Pocket Money - We had none but a determined Mother

Author: 
Raj Mehta

Major General Raj S. Mehta, AVSM, VSM is a retired Army veteran with 39 years in uniform. He has a Masters degree in English (Panjab University 1975), an M. Phil. in National Security (1996) and yet again in International Security (2001) from Madras University.

In 1998 he sustained a serious injury in an encounter with foreign terrorists while commanding an Army formation as a Brigadier in Kashmir.

Post retirement, Major General Mehta has consciously become an educationist. He has forayed into writing about heroes, ecology, women as equals but different; and on security, nuclear and terrorism as well as HR issues affecting the military. He demystifies failure and labels it as an essential stepping stone to success by recounting his many personal failures. He also speaks to children across India on 'Reaching for the sky'.

Major General Mehta builds war museums; he has worked on many and delivered several. He heads Sarthi Museum Consultants based in Mohali, Punjab.

Pocket Money – We had none but a determined Mother.

The title asking about the story of how did you deal with your’ Pocket Allowance’ in your growing up years?

 The presumption is that there was a pocket allowance.- a bit presumptuous, one might say...this feeling that respondents lived childhood in matching circumstances.

The assumption has unintended cruelty.

But here's my story :

My father was a big man who left us suddenly just past 50 on Katihar Railway Platform Retiring Room.


Katihar  Railway Station 

My Mother was a comely 33 with five kids weaning to 10. She came back from the funeral at Patna, a woman with grey hair...She fought with authority bitterly for a Rs 150 per month pension.

Getting it, she put us in Lucknow's top schools. We walked to school and back...has basic food and a tough upbringing.
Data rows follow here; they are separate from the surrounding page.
Simulation summary

We ran r2SCAN on Sr3Pt3Zn2 (Cmcm) and found that its states at Fermi level with spin-orbit coupling is 0.37 per eV per atom.

We ran r2SCAN on BaCoO2Br (Cmcm) and found that its mean spins with what they induce (Co) is 1.89 μB.

When ordered Au₃Ga₀.₅Al₀.₅ (I4/mmm) is calculated with r2SCAN, the formation energy is -0.11 eV per atom.

When AgAuZn₄ (C2/m) is calculated with r2SCAN, the permittivity at 633 nm (ε1) is -22 and the permittivity at 633 nm (ε2) is 22.

We ran r²SCAN+rVV10 on HgGeSb₂ (I4̄2d) and found that its plasma frequency is 0.46 eV, its rms Fermi velocity is 3.48 ×10⁵ m/s, its resistivity times mean free path is 884 ×10⁻¹⁶ Ω m², its lowest plasma frequency is 0.45 eV, its highest plasma frequency is 0.46 eV and its resistivity times mean free path along best axis is 865 ×10⁻¹⁶ Ω m².

We ran r2SCAN on Ti2Rh3Al (P-3m1) and found that its permittivity at 633 nm (ε1) is 6.5 and its permittivity at 633 nm (ε2) is 17.

We ran r2SCAN on MgAu₂Bi (P4/mmm) and found that its volume is 20.9 Å³ per atom.

When Nb₂RhIr₃ (Cmmm) is calculated with r2SCAN, the bulk modulus is 297 GPa.

When CsKPdF₆ (P3m1) is calculated with r2SCAN, the nearest neighbours (Pd–F) is 1.92 Å, the nearest neighbours (K–F) is 2.81 Å and the nearest neighbours (Cs–F) is 3.01 Å.

When Fe2CuAl (F-43m) is calculated with r2SCAN, the interband ε2 (3 eV) is 11 and the interband ε2 (5 eV) is 6.6.

We ran r²SCAN+rVV10 on Ba4NpS6 (R-3c) and found that its effective density of valence states at 300 K is 4.5e+19 per cm³, its distance to the next valence band of its spin is 0.06 eV and its distance to the valence top of the other spin is 0.73 eV.

When Ca₃Ti₂O₇ (I4/mmm) is calculated with r2SCAN, the bulk modulus is 167 GPa.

Q: What does r²SCAN+SOC give for Cu2ZnGaTe4 (I-4) (remark: doubtful: it includes the strain energy of another functional's geometry)?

We did not know what pocket money was. We knew we had all Mother could give. The family did not let her down; her children grew up without black sheep...They made her smile as she grew old...older...passed away 53 years after she lost Father, her ashes merging into the cold Narmada waters at Bhera Ghat, Marble Rocks, Jabalpur... Her grit made up for "pocket money".

Pocket Money – We had none but a determined Mother.